INSTRUCTIONS FOR THE TASK —
Each record must be repeated exactly. None may be dropped.

━━━━━ RECORD EXTRACTS

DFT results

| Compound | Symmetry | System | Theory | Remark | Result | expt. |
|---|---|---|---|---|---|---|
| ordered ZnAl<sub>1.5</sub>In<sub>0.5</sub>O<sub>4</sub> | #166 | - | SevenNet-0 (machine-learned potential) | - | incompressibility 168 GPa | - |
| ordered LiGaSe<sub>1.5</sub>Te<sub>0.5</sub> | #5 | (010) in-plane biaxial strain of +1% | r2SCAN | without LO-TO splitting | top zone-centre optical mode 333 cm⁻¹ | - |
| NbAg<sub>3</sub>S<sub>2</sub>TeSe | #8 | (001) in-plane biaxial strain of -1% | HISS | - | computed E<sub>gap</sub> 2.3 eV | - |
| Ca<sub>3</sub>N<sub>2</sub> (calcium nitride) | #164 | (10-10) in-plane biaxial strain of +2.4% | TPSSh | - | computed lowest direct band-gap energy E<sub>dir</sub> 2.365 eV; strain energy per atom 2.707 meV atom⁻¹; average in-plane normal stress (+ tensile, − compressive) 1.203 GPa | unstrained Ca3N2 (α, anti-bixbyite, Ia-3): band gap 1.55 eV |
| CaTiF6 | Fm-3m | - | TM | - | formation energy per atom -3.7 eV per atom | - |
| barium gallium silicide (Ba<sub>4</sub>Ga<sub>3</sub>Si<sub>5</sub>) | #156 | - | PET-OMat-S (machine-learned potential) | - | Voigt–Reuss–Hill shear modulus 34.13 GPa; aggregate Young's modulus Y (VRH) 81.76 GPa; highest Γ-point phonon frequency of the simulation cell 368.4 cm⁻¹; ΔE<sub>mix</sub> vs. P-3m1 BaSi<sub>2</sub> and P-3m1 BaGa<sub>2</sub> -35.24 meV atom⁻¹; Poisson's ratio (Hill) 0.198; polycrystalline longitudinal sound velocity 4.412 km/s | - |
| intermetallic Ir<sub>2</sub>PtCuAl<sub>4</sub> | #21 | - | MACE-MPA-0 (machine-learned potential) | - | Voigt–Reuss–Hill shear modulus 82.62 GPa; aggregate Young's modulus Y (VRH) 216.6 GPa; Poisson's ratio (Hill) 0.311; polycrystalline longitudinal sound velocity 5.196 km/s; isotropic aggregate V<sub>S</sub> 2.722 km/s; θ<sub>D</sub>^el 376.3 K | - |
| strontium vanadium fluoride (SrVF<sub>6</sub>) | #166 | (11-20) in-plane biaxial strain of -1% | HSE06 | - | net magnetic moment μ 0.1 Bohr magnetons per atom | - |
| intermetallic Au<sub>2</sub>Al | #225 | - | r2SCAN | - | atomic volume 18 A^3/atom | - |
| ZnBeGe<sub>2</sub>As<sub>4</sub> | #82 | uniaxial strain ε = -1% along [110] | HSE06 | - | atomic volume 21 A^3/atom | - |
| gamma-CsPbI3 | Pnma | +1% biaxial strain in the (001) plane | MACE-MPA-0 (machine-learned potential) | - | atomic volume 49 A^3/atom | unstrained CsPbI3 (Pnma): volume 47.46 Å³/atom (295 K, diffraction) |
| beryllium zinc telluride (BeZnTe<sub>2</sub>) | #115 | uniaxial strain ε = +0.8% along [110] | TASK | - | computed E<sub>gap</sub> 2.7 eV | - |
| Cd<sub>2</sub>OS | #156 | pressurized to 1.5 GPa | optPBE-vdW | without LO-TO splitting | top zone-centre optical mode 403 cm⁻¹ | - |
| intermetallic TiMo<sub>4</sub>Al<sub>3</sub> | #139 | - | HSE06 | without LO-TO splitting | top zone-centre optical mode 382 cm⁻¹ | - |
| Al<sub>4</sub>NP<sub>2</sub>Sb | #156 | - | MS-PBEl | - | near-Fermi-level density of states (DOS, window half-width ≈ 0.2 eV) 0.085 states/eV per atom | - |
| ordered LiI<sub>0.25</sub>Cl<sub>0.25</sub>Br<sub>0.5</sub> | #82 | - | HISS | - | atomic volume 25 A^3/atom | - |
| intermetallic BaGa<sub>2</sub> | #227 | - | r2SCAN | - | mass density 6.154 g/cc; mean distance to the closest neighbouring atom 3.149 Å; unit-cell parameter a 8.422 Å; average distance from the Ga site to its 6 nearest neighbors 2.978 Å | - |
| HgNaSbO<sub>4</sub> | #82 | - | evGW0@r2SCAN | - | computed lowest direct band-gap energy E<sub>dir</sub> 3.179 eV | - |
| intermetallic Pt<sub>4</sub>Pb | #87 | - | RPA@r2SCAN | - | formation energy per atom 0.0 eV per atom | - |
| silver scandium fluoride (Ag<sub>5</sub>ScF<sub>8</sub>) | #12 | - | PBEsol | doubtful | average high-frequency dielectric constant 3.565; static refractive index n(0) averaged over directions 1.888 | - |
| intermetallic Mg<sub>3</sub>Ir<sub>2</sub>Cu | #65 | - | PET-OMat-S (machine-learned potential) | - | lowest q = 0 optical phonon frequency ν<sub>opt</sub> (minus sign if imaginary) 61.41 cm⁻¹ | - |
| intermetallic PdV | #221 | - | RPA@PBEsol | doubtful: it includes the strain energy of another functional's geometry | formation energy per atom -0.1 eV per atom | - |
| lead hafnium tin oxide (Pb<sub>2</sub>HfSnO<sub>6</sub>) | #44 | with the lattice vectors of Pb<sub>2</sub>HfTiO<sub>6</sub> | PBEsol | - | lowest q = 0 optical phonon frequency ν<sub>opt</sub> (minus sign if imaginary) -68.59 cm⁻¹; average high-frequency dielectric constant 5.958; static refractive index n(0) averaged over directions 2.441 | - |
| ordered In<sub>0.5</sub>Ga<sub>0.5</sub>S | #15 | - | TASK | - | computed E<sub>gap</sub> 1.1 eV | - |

━━━━━━━━━━

YOUR RESPONSE —
DFT results

| Compound | Symmetry | System | Theory | Remark | Result | expt. |
|---|---|---|---|---|---|---|
| ordered ZnAl<sub>1.5</sub>In<sub>0.5</sub>O<sub>4</sub> | #166 | - | SevenNet-0 (machine-learned potential) | - | incompressibility 168 GPa | - |
| ordered LiGaSe<sub>1.5</sub>Te<sub>0.5</sub> | #5 | (010) in-plane biaxial strain of +1% | r2SCAN | without LO-TO splitting | top zone-centre optical mode 333 cm⁻¹ | - |
| NbAg<sub>3</sub>S<sub>2</sub>TeSe | #8 | (001) in-plane biaxial strain of -1% | HISS | - | computed E<sub>gap</sub> 2.3 eV | - |
| Ca<sub>3</sub>N<sub>2</sub> (calcium nitride) | #164 | (10-10) in-plane biaxial strain of +2.4% | TPSSh | - | computed lowest direct band-gap energy E<sub>dir</sub> 2.365 eV; strain energy per atom 2.707 meV atom⁻¹; average in-plane normal stress (+ tensile, − compressive) 1.203 GPa | unstrained Ca3N2 (α, anti-bixbyite, Ia-3): band gap 1.55 eV |
| CaTiF6 | Fm-3m | - | TM | - | formation energy per atom -3.7 eV per atom | - |
| barium gallium silicide (Ba<sub>4</sub>Ga<sub>3</sub>Si<sub>5</sub>) | #156 | - | PET-OMat-S (machine-learned potential) | - | Voigt–Reuss–Hill shear modulus 34.13 GPa; aggregate Young's modulus Y (VRH) 81.76 GPa; highest Γ-point phonon frequency of the simulation cell 368.4 cm⁻¹; ΔE<sub>mix</sub> vs. P-3m1 BaSi<sub>2</sub> and P-3m1 BaGa<sub>2</sub> -35.24 meV atom⁻¹; Poisson's ratio (Hill) 0.198; polycrystalline longitudinal sound velocity 4.412 km/s | - |
| intermetallic Ir<sub>2</sub>PtCuAl<sub>4</sub> | #21 | - | MACE-MPA-0 (machine-learned potential) | - | Voigt–Reuss–Hill shear modulus 82.62 GPa; aggregate Young's modulus Y (VRH) 216.6 GPa; Poisson's ratio (Hill) 0.311; polycrystalline longitudinal sound velocity 5.196 km/s; isotropic aggregate V<sub>S</sub> 2.722 km/s; θ<sub>D</sub>^el 376.3 K | - |
| strontium vanadium fluoride (SrVF<sub>6</sub>) | #166 | (11-20) in-plane biaxial strain of -1% | HSE06 | - | net magnetic moment μ 0.1 Bohr magnetons per atom | - |
| intermetallic Au<sub>2</sub>Al | #225 | - | r2SCAN | - | atomic volume 18 A^3/atom | - |
| ZnBeGe<sub>2</sub>As<sub>4</sub> | #82 | uniaxial strain ε = -1% along [110] | HSE06 | - | atomic volume 21 A^3/atom | - |
| gamma-CsPbI3 | Pnma | +1% biaxial strain in the (001) plane | MACE-MPA-0 (machine-learned potential) | - | atomic volume 49 A^3/atom | unstrained CsPbI3 (Pnma): volume 47.46 Å³/atom (295 K, diffraction) |
| beryllium zinc telluride (BeZnTe<sub>2</sub>) | #115 | uniaxial strain ε = +0.8% along [110] | TASK | - | computed E<sub>gap</sub> 2.7 eV | - |
| Cd<sub>2</sub>OS | #156 | pressurized to 1.5 GPa | optPBE-vdW | without LO-TO splitting | top zone-centre optical mode 403 cm⁻¹ | - |
| intermetallic TiMo<sub>4</sub>Al<sub>3</sub> | #139 | - | HSE06 | without LO-TO splitting | top zone-centre optical mode 382 cm⁻¹ | - |
| Al<sub>4</sub>NP<sub>2</sub>Sb | #156 | - | MS-PBEl | - | near-Fermi-level density of states (DOS, window half-width ≈ 0.2 eV) 0.085 states/eV per atom | - |
| ordered LiI<sub>0.25</sub>Cl<sub>0.25</sub>Br<sub>0.5</sub> | #82 | - | HISS | - | atomic volume 25 A^3/atom | - |
| intermetallic BaGa<sub>2</sub> | #227 | - | r2SCAN | - | mass density 6.154 g/cc; mean distance to the closest neighbouring atom 3.149 Å; unit-cell parameter a 8.422 Å; average distance from the Ga site to its 6 nearest neighbors 2.978 Å | - |
| HgNaSbO<sub>4</sub> | #82 | - | evGW0@r2SCAN | - | computed lowest direct band-gap energy E<sub>dir</sub> 3.179 eV | - |
| intermetallic Pt<sub>4</sub>Pb | #87 | - | RPA@r2SCAN | - | formation energy per atom 0.0 eV per atom | - |
| silver scandium fluoride (Ag<sub>5</sub>ScF<sub>8</sub>) | #12 | - | PBEsol | doubtful | average high-frequency dielectric constant 3.565; static refractive index n(0) averaged over directions 1.888 | - |
| intermetallic Mg<sub>3</sub>Ir<sub>2</sub>Cu | #65 | - | PET-OMat-S (machine-learned potential) | - | lowest q = 0 optical phonon frequency ν<sub>opt</sub> (minus sign if imaginary) 61.41 cm⁻¹ | - |
| intermetallic PdV | #221 | - | RPA@PBEsol | doubtful: it includes the strain energy of another functional's geometry | formation energy per atom -0.1 eV per atom | - |
| lead hafnium tin oxide (Pb<sub>2</sub>HfSnO<sub>6</sub>) | #44 | with the lattice vectors of Pb<sub>2</sub>HfTiO<sub>6</sub> | PBEsol | - | lowest q = 0 optical phonon frequency ν<sub>opt</sub> (minus sign if imaginary) -68.59 cm⁻¹; average high-frequency dielectric constant 5.958; static refractive index n(0) averaged over directions 2.441 | - |
| ordered In<sub>0.5</sub>Ga<sub>0.5</sub>S | #15 | - | TASK | - | computed E<sub>gap</sub> 1.1 eV | - |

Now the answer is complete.